The contrast could hardly have been sharper.
The rapper, now known as Ye, performed for more than two hours at Istanbul’s Atatürk Olympic Stadium, drawing one of the largest crowds of his career and what organizers described as one of the biggest music events held in Turkey this year. Fans travelled from Britain, Germany, France, the Netherlands, Italy, Poland, Russia and several Middle Eastern countries to attend the show.
“I just want to tell y’all, we just broke the record, 118,000,” Ye told the crowd during the performance.
Hours before the concert began, roads around the stadium were packed with fans arriving from across the city. Long queues formed outside the venue as thousands waited to enter.
Inside, the atmosphere felt closer to a festival than a standard concert.
Ye performed many of his biggest hits, including “Power,” “Runaway,” “Heartless,” “Homecoming” and “Stronger,” while standing atop a massive spherical stage illuminated by projections, lights and smoke effects. Thousands of fans lit up the stadium with their phone flashlights as chants echoed around the venue.
One fan who travelled from Germany described the atmosphere as unlike anything he had experienced before.
“The stadium was already full long before he came out. People were singing before the show even started.”
The performance comes at a complicated moment in Ye’s career.
Over the past several years, he has faced intense criticism for a series of antisemitic remarks, statements praising Adolf Hitler and the release of content containing Nazi imagery. The controversy led to widespread condemnation, damaged business relationships and triggered opposition to several planned performances.
In April, British authorities denied Ye entry into the United Kingdom, resulting in the cancellation of a planned appearance at London’s Wireless Festival. Concerts in France and Poland were also cancelled or postponed amid political and public pressure.
That is partly why Saturday’s turnout surprised many observers.
Despite years of controversy, Ye continues to attract enormous crowds, particularly outside the United States.
Social media quickly filled with videos from inside the stadium showing fans singing along to nearly every song. Some clips showed spectators standing on seats and waving phone lights as the crowd stretched across nearly every section of the venue.
Earlier this year, Ye publicly apologized for some of his past behavior.
In a full page advertisement published in The Wall Street Journal, he renounced his previous admiration for Hitler and said his actions had been influenced by an undiagnosed brain injury and untreated bipolar disorder.
Whether that apology has changed public opinion remains unclear.
His critics argue the damage from his earlier statements cannot easily be undone.

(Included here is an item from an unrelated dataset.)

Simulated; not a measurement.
{"formula": "AgPdF3", "space_group": "P2_1/m", "property": "effective masses", "method": {"name": "r²SCAN without spin–orbit coupling or phonons, as the bare bands' conductivity masses, averaged over each edge's carriers at 300 K", "program": "The DFT code and BoltzTraP2 26.3.1"}, "notes": ["A carrier's mass is the harmonic mean over directions.", "The distance to the next band is the least at one k-point, among the states within 0.1 eV of the edge.", "Values are capped at 50 mₑ. A heavier mass is only rough, and the interpolation's noise can make it far too light.", "Coordinates of k are in the reciprocal axes of the conventional cell.", "The remaining notes are on the crystal's structure and ground state.", "r²SCAN puts Cu's and Ag's filled d levels too high, so such a compound's gap is typically 1 to 2 eV too narrow, and can close."], "caution": "Some of these results are doubtful; see the notes after them.", "values": {"electron_mass_mₑ": 1.9, "electron_masses_by_direction_mₑ": {"at 8° from [10−1]": 1.3, "along b": 1.6, "at 14° from [101]": 5.1}, "electron_density_of_states_mass_mₑ": 2.2, "effective_density_of_conduction_states_at_300_K_per_cm3": 8e+19, "conduction_bottom_at": "zone-boundary point k = (0.5, 0, −0.5)", "distance_to_the_next_conduction_band_eV": 0.93, "hole_mass_mₑ": 2.1, "hole_masses_by_direction_mₑ": {"along b": 0.9, "at 3° from c": 3.6, "at 3° from the normal to the bc plane": "over 50"}, "hole_density_of_states_mass_mₑ": 5.8, "effective_density_of_valence_states_at_300_K_per_cm3": 3.5e+20, "valence_top_at": "zone-boundary point k = (0.5, 0, 0)", "distance_to_the_next_valence_band_eV": 0.22}, "structure": {"cell": {"a": 4.33, "b": 6.733, "c": 4.87, "beta": 96.83}, "sites": [["Ag", "2e", 0.3366, 0.25, 0.413], ["Pd", "2a", 0, 0, 0], ["F", "2e", 0.8316, 0.25, 0.8203], ["F", "4f", 0.2878, 0.5182, 0.7202]], "relaxed_in": "r²SCAN", "starting_structure": "a calculated one from the Alexandria database"}, "ground_state": {"method": "r²SCAN", "program": "dft", "energy_above_hull_meV_per_atom": 7, "magnetic_order": "none"}, "notes_on_the_results": {"notes": ["Holes, whose edge lies at the zone-boundary point k = (0.5, 0, 0): 0.90 mₑ along b, 3.64 at 3° from c and 71 at 3° from the normal to the bc plane, with a harmonic mean of 2.15. Their density-of-states mass, with all bands and valleys, is 5.82 mₑ. At the edge's own wavevector, the next band lies 0.52 eV lower. Among the states within 0.1 eV of the edge, that vertical distance falls to about 0.22 eV.", "The gap of these bands, 0.67 eV, is well under HSE06's with spin–orbit coupling, 2.21, so their edges may be other states than the real ones, or have other shapes."], "on_the_method": {"known_error": "These bands' gap is far from HSE06's, which our tests don't cover, and a light band's mass can then be off by a factor of two or more."}}, "run_times": {"this_property": ["r²SCAN single point with band energies, 5 runs (10 atoms, 168 k-points): from 8 s (bands at 114 k-points) to 12 s (bands at 297 k-points) on 16 vCPUs (AMD EPYC), summing to 51 s.", "r²SCAN single point with band energies (10 atoms, 168 k-points, bands at 1 k-point): 9 s on 4 vCPUs (AMD EPYC).", "BoltzTraP2, band interpolation and Boltzmann transport (10 atoms, 4 bands, 626 irreducible k-points): 7 s on 4 vCPUs (AMD EPYC).", "Together these used 15 vCPU-minutes."]}}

His supporters point to the apology and continue to separate the artist from the controversies surrounding him.
For now, both realities appear to exist at the same time.
In some countries, Ye remains unwelcome.
In Istanbul, however, 118,000 people showed up to watch him perform.
And judging by the noise inside the stadium, many of them were not thinking about politics at all. They were there for the music.